What feels slightly laborious in the beginning starts picking up pace after the main characters officially meet, and it becomes an amusing story about one girl's attempts to get her good luck back. There is an ultimate solution that makes everyone happy, but it's not foreseen in early segments and comes as a cheerful surprise. The audience is torn between them, wondering which should get stuck with the rotten luck -- everything from blowing fuses to getting fingers stuck in bowling balls. There is a sweetness to the production, and it employs the charm of its league of young actors, while never taking itself too seriously. It's not that much of a deviation from some of Logan's earlier projects, and for the most part remains recommendable. Minor sexual content comes into play when Ashley's boss starts making out with her boyfriend in a darkened corner. The man turns out to be a male prostitute, paid to escort women.

 

After his belt breaks, Jake runs into a woman in the park and they tumble to the ground. Because his pants are around his ankles, the police assume he's an attacker. Realizing it was the kiss that gave her luck a way, Ashley hunts down all the professional dancers and kisses them (one of them is on his way out of a church, having just gotten married). She shows varying amounts of cleavage in most of her outfits. There's a lot of slapstick violence due to both Jake and Ashley being "accident-prone," and mild crude humor -- Jake mistakenly picks up a five dollar bill from the trash, not realizing it was used to pick up dog poop, and Ashley retrieves her contact lens from the cat box. There are only a few profanities, but several uses of s**t.

 

More disconcerting is the element of karma involved. Ashley has one of the girls read her horoscope, and visits a tarot card reader at the party. "Madame Z" warns her that her luck is about to change for the worse. Making too much of these scenes would be a mistake, since they fail to overshadow the film and are not heavily occult-based, but they might make some viewers uncomfortable.
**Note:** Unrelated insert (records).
Learned estimates of DFT results for real and hypothetical materials (not calculations).

According to ML-r2SCAN+rVV10, a ZrN(100) contact to 1L MoSe₂ has a work of separation without relaxation of 1.13 J/m².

# Output of a DFT surrogate for materials that may not exist (not simulated directly)

Pt host with Y solute at T = 550 K by ML-DFT (r2SCAN) → free energy of segregation to grain boundaries -0.73 eV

Estimates from a network trained on simulations for materials that may not exist (not calculations):

amorphous Zn54Ge46 oxide was studied in ML-r2SCAN+rVV10 (remark: a learned potential made the glass), where its per-atom formation energy equals -1.7 eV per atom. Within ML-r2SCAN+U, NaSn2HoF8 (space group P-1) is found to have an effective hole mass of 2.4 m₀. In$_2$Cu$_5$ReNi$_{28}$Pt$_2$ (space group P3m1, #156) was studied in ML-DFT-r2SCAN, where its rigidity modulus equals 85 GPa. K$_4$LiMnBSe$_5$ (space group I-4m2, #119) was studied in ML-DFT-r2SCAN, where its effective hole mass equals 4 m₀. the β-Ga$_2$O$_3$–β-AlIn$_{0.25}$Ga$_{0.75}$O$_3$ heterointerface, coherently strained to (−201)-oriented β-Al$_{0.75}$Ga$_{1.25}$O$_3$ was studied in an ML model of a dielectric-dependent hybrid + spin-orbit coupling (remark: this method failed a lab check), where its CBO (second layer relative to the first layer) equals 0.6 eV. Within ML-DFT-HSE06, amorphous As oxynitride with 20% N (remark: a learned potential made the glass) is found to have an estimated electronic gap counting tail states of 3.4 eV. Within ML-DFT-r2SCAN, the CaNiAs(001) surface (space group Pnma, #62) is found to have an E$_{vac}$ − E$_F$ of 2.5 eV. Within ML-r2SCAN+rVV10, PbHfSe$_3$ (space group Pnma, #62) is found to have an estimated bandgap of 1.2 eV. Within ML-r2SCAN+rVV10 with HSE06 band edges, the PbTi$_3$O$_7$(001)/Sr$_2$ZnN$_2$(110) interface is found to have a VBO (film relative to the substrate) of -1.3 eV. amorphous Ta47Ti44Sn9 oxide was studied in ML-r2SCAN+rVV10 (remark: a learned potential made the glass), where its per-atom formation energy equals -3.0 eV per atom. Within ML-DFT-r2SCAN, the cesium ozonide(010) surface (space group P2$_1$/c, #14) (from the bulk band edges) is found to have an IP of 5.1 eV. a film of Pd(110) on CaZn$_2$P$_2$(0001) was studied in ML-r2SCAN+rVV10 with HSE06 band edges (remark: this method failed a lab check), where its n-type SBH equals 1.0 eV.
# ML estimates for possibly hypothetical materials

According to ML-r2SCAN meta-GGA, the (01-12) surface plane of rhombohedral ordered Hg$_{0.5}$Mg$_{0.5}$O [R-3m, rhombohedral] (from the bulk band edges) has an ionization potential (IP) of 6.16 eV.

According to ML-r²SCAN+rVV10, the (131) surface plane of monoclinic La$_{2}$HgS$_{4}$ [C2/m, monoclinic] (from the bulk band edges) has an ionization potential (IP) of 5.75 eV.

According to ML-r2SCAN meta-GGA, the (010) surface plane of orthorhombic KAsO$_{3}$ [P2$_{1}$2$_{1}$2$_{1}$, orthorhombic] (from the bulk band edges) has an ionization potential (IP) of 8.02 eV.

According to ML-HSE06 hybrid DFT, the (001) surface plane of monoclinic C$_{12}$H$_{18}$N$_{4}$Se$_{2}$ [C2/c, monoclinic] (from the bulk band edges) has an ionization potential (IP) of 5.51 eV.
2H delafossite silver aluminate, Al-site Nb (NbAl) / ML-r²SCAN with HSE06 band edges (remark: further charges may be stable) / (+1/0) thermodynamic transition level above the valence band edge 2.26 eV
Ni3MnMg2 (P63/mmc, #194) / ML-r²SCAN / plasma frequency 4.03 eV
CaSr2AsCl3 (P4/mmm, #123) / ML-r²SCAN+rVV10 / electron effective mass 0.48 m_0
a-HfO2/W3Hf interface / ML-r²SCAN (remark: a learned potential made the glass; this method failed a lab check) / effective gate work function φm,eff 3.67 eV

# Values estimated by a neural network for possibly hypothetical materials

ML-DFT-r2SCAN run on GaBe2AgSe4 in I-42m, no. 121, (114) surface plane finished: adsorption energy of S by r2SCAN = 0.30 eV
ML-DFT-r2SCAN run on K2AuGa in P4/nmm, (102) surface finished: adsorption energy of H by r2SCAN = -0.11 eV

tantalum ruthenium germanide (TaRuGe) (F-43m), (210) surface plane by ML-DFT-r2SCAN → surface energy 1.81 J/m²
non-crystalline As10Ge39S51 by ML-r2SCAN+D3 (remark: a learned potential made the glass) → formation energy -0.17 eV/atom
ordered Hf0.5Zr0.25Ti0.25P (Fmm2) by ML-DFT-PBEsol → phonon-limited resistivity at 300 K 22.1 μΩ cm
potassium manganese phosphide (K3MnP4) (Pmmn) by ML-r2SCAN+rVV10 → mean lattice thermal conductivity with one isotope of each element at 300 K by the Boltzmann equation in r2SCAN 1.42 W/(m K)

Estimates, from a fitted model

Table. ML-estimated elastic stiffness constant C11 [GPa].
Hg0.99Pt0.01 51
GdAgO0.45Ga2.55 136
Er0.97Lu0.03 83
Br2CaCuHgO8 79
Al2Co3Cu4BMo 269
Ga2WN6 326
F2Mo7 (P-3m1) 360
MgCd2 75
PtNbNi 328
SeF6 8.9
Nb0.87Ta0.13 245
Y8CoAl3 90
rhombohedral CsBaS2 (R-3m, #166) 49.4
CuP 153
Mg0.25Ni0.75F2 148
Al0.8Co6.32W0.8272Pt0.0528 275
Lu2Mo2O7 316
In0.89Hg0.11 51
ordered K0.5Rb0.5I 25.5
La1.4Na0.06Ag1.14Ca0.4Mn2O7 258
YCo2CN2 354
Dy2Ru2O7 331
Rb0.85Cs0.15I 25.2
Ce6Pd13P4 160
YNb3 170
Ni0.57Rh0.43 330
Fe0.02Mn0.98F2 106
Re0.79O0.21 555
Si0.06Ge0.94 124
Mg0.92Pb0.08 64
Sn0.98Ge0.02O 94
NiPRh 293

crystal & space group & method & fraction of incident sunlight absorbed by an opaque specimen [%] \\
\hline
RhPt5In6 & Cmmm & ML-r2SCAN meta-GGA & 36 \\
rhombohedral Ca₆La₂Hf₂SiSn₄ & R3̄ & ML-r2SCAN meta-GGA & 54 \\
hexagonal Hf₃RhPd₂Ga₃ & P6̄ & ML-r2SCAN meta-GGA & 46 \\
monoclinic Ca₂Sc₃Rh₂ & C2/m & ML-r2SCAN meta-GGA & 45 \\
rhombohedral Sc₄Ru₂PdIn & R3̄m & ML-r2SCAN meta-GGA & 43 \\
orthorhombic NiPd₂As₂ & Ibam & ML-r2SCAN meta-GGA & 39 \\
tetragonal Sr₆Sn₂P & P4/m & ML-r2SCAN meta-GGA & 61 \\
orthorhombic Ni₈Pd₂Cu & Cmcm & ML-r2SCAN meta-GGA & 27 \\
rhombohedral Zr₂Mn₃Be₁₄ & R3̄m & ML-r2SCAN meta-GGA & 43 \\
ZrTaAl2GePd8 & Immm & ML-r2SCAN meta-GGA & 45 \\
tetragonal NbCo₈ & I4/mmm & ML-r2SCAN meta-GGA & 36 \\
ScMg2Rh5 & I4/mmm & ML-r2SCAN meta-GGA & 32 \\
Ca3Y6Ho2Mg12Ga3Si13 & R3 & ML-r2SCAN meta-GGA & 52 \\
orthorhombic La₂GaGe₃ & Pmm2 & ML-r2SCAN meta-GGA & 39 \\
tetragonal Y₂Ir₄CuTi₃ & P4̄m2 & ML-r2SCAN meta-GGA & 45 \\
orthorhombic BeCo₃Ge₈Ir₃ & Pmmm & ML-r2SCAN meta-GGA & 51 \\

# Properties predicted by machine learning for materials that may not exist (not calculations)

With ML-r²SCAN+U, we obtain for Mn3NiCr8O16 (space group Cm) a m*_DOS,h of 7.2 m0.
With ML-r²SCAN+rVV10, we obtain for Ag₂PoS₃ (space group No. 9) a m*_DOS,h of 2.21 m0.
Calculations on LiBa₂AtO₆ (space group No. 146) with ML-r²SCAN+U yield a m*_DOS,h of 9.4 m0.
Calculations on BaMg₅As₄ (barium magnesium arsenide) (space group No. 12) with ML-r²SCAN+rVV10 yield a m*_DOS,h of 0.79 m0.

I enjoyed the film because it was mostly innocent and quite funny, as well as managing to be sweetly romantic. Some of its best scenes involve watching McFly perform (the band is played by the real-life band) and Ashley's antics with a deranged washing machine. It's not a film that I will be adding to my collection, but it's worth seeing once if you're a fan of anyone in the cast or just enjoy cute romantic comedies.